I guess this highlights that the two tools optimise for different workflows.
> > This command behaves identically whether the repository data is in
> > /repo or in /repo/branch1.  Someone pulling from the branch doesn't
> > have to care what the repository structure is.  Having a separate
> > namespace for branch names only really makes sense if the user needs
> > to care about it.
> >
> > As for hierarchical names, there is nothing stopping you from using
> > deaper directory structures with Bazaar too.  Bazaar just checks each
> > successive parent directory til it finds a repository for the branch.
> >
> >> The idea of "branches (and tags) as directories" was if I understand
> >> it correctly introduced by Subversion, and from what can be seen from
> >> troubles with git-svn (stemming from the fact that division between
> >> project name and branch name is the matter of _convention_) at least
> >> slightly brain-damaged.
> >
> > I think you are a bit confused about how Bazaar works here.  A Bazaar
> > repository is a store of trees and revision metadata.  A Bazaar branch
> > is just a pointer to a head revision in the repository.  As you can
> > probably guess, the data for the branch is a lot smaller than the data
> > for the repository.
> >
> > You can store the repository and branch in the same directory to get a
> > standalone branch.  The layout I described above has a repository in a
> > parent directory, shared by multiple branches.
> >
> > If you are comparing Subversion and Bazaar, a Bazaar branch shares
> > more properties with a full Subversion repository rather than a
> > Subversion branch.
>
> Oh, that explained yet another difference between Bazaar-NG (and other
> SCM which uses similar model) and Git.
>
> In Git branch is just a pointer to head (top) commit (hence they are stored
> under .git/refs/heads/) in given line of development. Git also stores
> information (in .git/HEAD) about which branch we are currently on, which
> means on which branch git puts new commits. Nothing more (well, there
> can be log of changes to head in .git/logs/refs/heads/ but that is optional
> and purely local information). In Bazaar-NG you have to store (if I
> understand it correctly) mapping from revnos to revisions.
>
> By default (it means for example default behavior of git-clone, if we don't
> use --bare option) git repository is _embedded_ in working area. We have

Two points:
(1) if we are publishing branches, we wouldn't include working trees
-- they are not needed to pull or merge from such a branch.
(2) if we did have working trees, they'd be rooted at /repo/branch1
and /repo/branch2 -- not at /repo (since /repo is not a branch).

In case (2) there is a potential for conflicts if you nest branches,
but people don't generally trigger this problem with the way they use
Bazaar.

> So repo/branch wouldn't work, because 'branch' would conflict with working
> area files.

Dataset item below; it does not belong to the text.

Simulation summary

optB88-vdW gives In2GaAlO6 (R3, no. 146) an electron effective mass of 0.23 m_e. PBE predicts that W5Ge3Si7 (Fmm2, no. 42) (-2% uniaxial strain parallel to [100]) has a longest distance from Ge to its first shell of neighbours of 2.723 Å and a mean transverse strain of 0.302 %. PBEsol predicts that MgSnZnO3 (P3m1, no. 156) (remark: without LO-TO splitting) has a highest zone-center phonon of 568 cm-1. When unstrained AlN (P63mc) is measured, the electronic permittivity is 4.6 and the refractive index is 2.15 (infrared). PBEsol predicts that AlN (Fm-3m) (+1% biaxial strain in the (111) plane) has a lowest optical phonon at the zone centre (negative if imaginary) of 442.4 cm⁻¹, a mean electronic relative permittivity of 5.218, a long-wavelength refractive index (mean over directions) of 2.284 and a birefringence (extraordinary less ordinary index) of -0.016.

GIT doesn't follow the CVS model of separate storage area
> (CVSROOT) and having only pointer to said area (files in CVS/
> subdirectories) in working directory.

That is fairly similar to the default mode of operation with Bazaar:
you have a repository, branch and working tree all rooted in the same
directory.  If you have separated working trees and branches, then
that is because you specifically asked for it.

> In GIT to work on some repository you don't (like from what I understand
> in Bazaar-NG) "checkout" some branch (which would automatically copy some
> data in case of "heavy checkout" or just save some pointer to repository
> in "lightweight checkout" case). You clone whole repository; well you can
> select which branches to clone. "Checkout" in GIT terminology means to
> populate working area with given version (and change in repository which
> branch is current, usually).

I think you have a slight misunderstanding of what a Bazaar checkout is.

>
> How checked out working area looks like in Bazaar-NG?

The layout of a standalone branch would be:
  .bzr/repository/ -- storage of trees and metadata
  .bzr/branch/ -- branch metadagta (e.g. pointer to the head revision)
  .bzr/checkout/ -- working tree book-keeping files
  source code

If we use a shared repository, the contained branches would lack the
.bzr/repository/ directory.  The parent directory would instead have a
.bzr/repository/, but usually wouldn't have .bzr/branch/ (unless there
is a branch rooted at the base of the repository).

if we are publishing a branch to a web server, we'd skip the working
tree, so the source code and .bzr/checkout/ directory would be
missing.

In the case of a checkout, the .bzr/branch/ directory has a special
format and acts as a pointer to the original branch.  If the checkout
is lightweight, the .bzr/repository/ directory would be missing, and
bzr would need to contact the original branch for the data.

> >>> For similar reasons, the cost of publishing 20 related Bazaar branches
> >>> on my web server is generally not 20 times the cost of publishing a
> >>> single branch.
> >>>
> >>> I understand that you get similar benefits by a GIT repository with
> >>> multiple head revisions.
> >>
> >> You can get similar benefits by a GIT repository with shared object
> >> database using alternates mechanism. And that is usually preferred
> >> over storing unrelated branches, i.e. branches pointing to disconnected
> >> DAG (separate trees in BK terminology) of revision, if that you mean by
> >> multiple head revisions (because in GIT there is no notion of "mainline"
> >> branch, only of current (HEAD) branch).
> >
> > I may have got the git terminology wrong. I was trying to draw
> > parallels between the .git/refs/... files in a git repository and the
> > way multiple branches can be stored in a Bazaar repository.
>
> Yes, but using Git that way has serious disadvantages. For example
> there is only one current branch pointer and only one index (dircache)
> per git repository.

Okay.  So using Bazaar terminology, this seems to be an issue of the
working tree being associated with the repository rather than the
branch?

[...]
> But I agree that saving "old fork" info as separate branch doesn't lead
> to that much inefficiency as might be thought.
>
> But after saving "old fork" as a branch revno based revision identifiers
> change from http://old.host/old/repo:127 to http://host/repo/old.fork:127
> That is maybe minimal change, but this is change!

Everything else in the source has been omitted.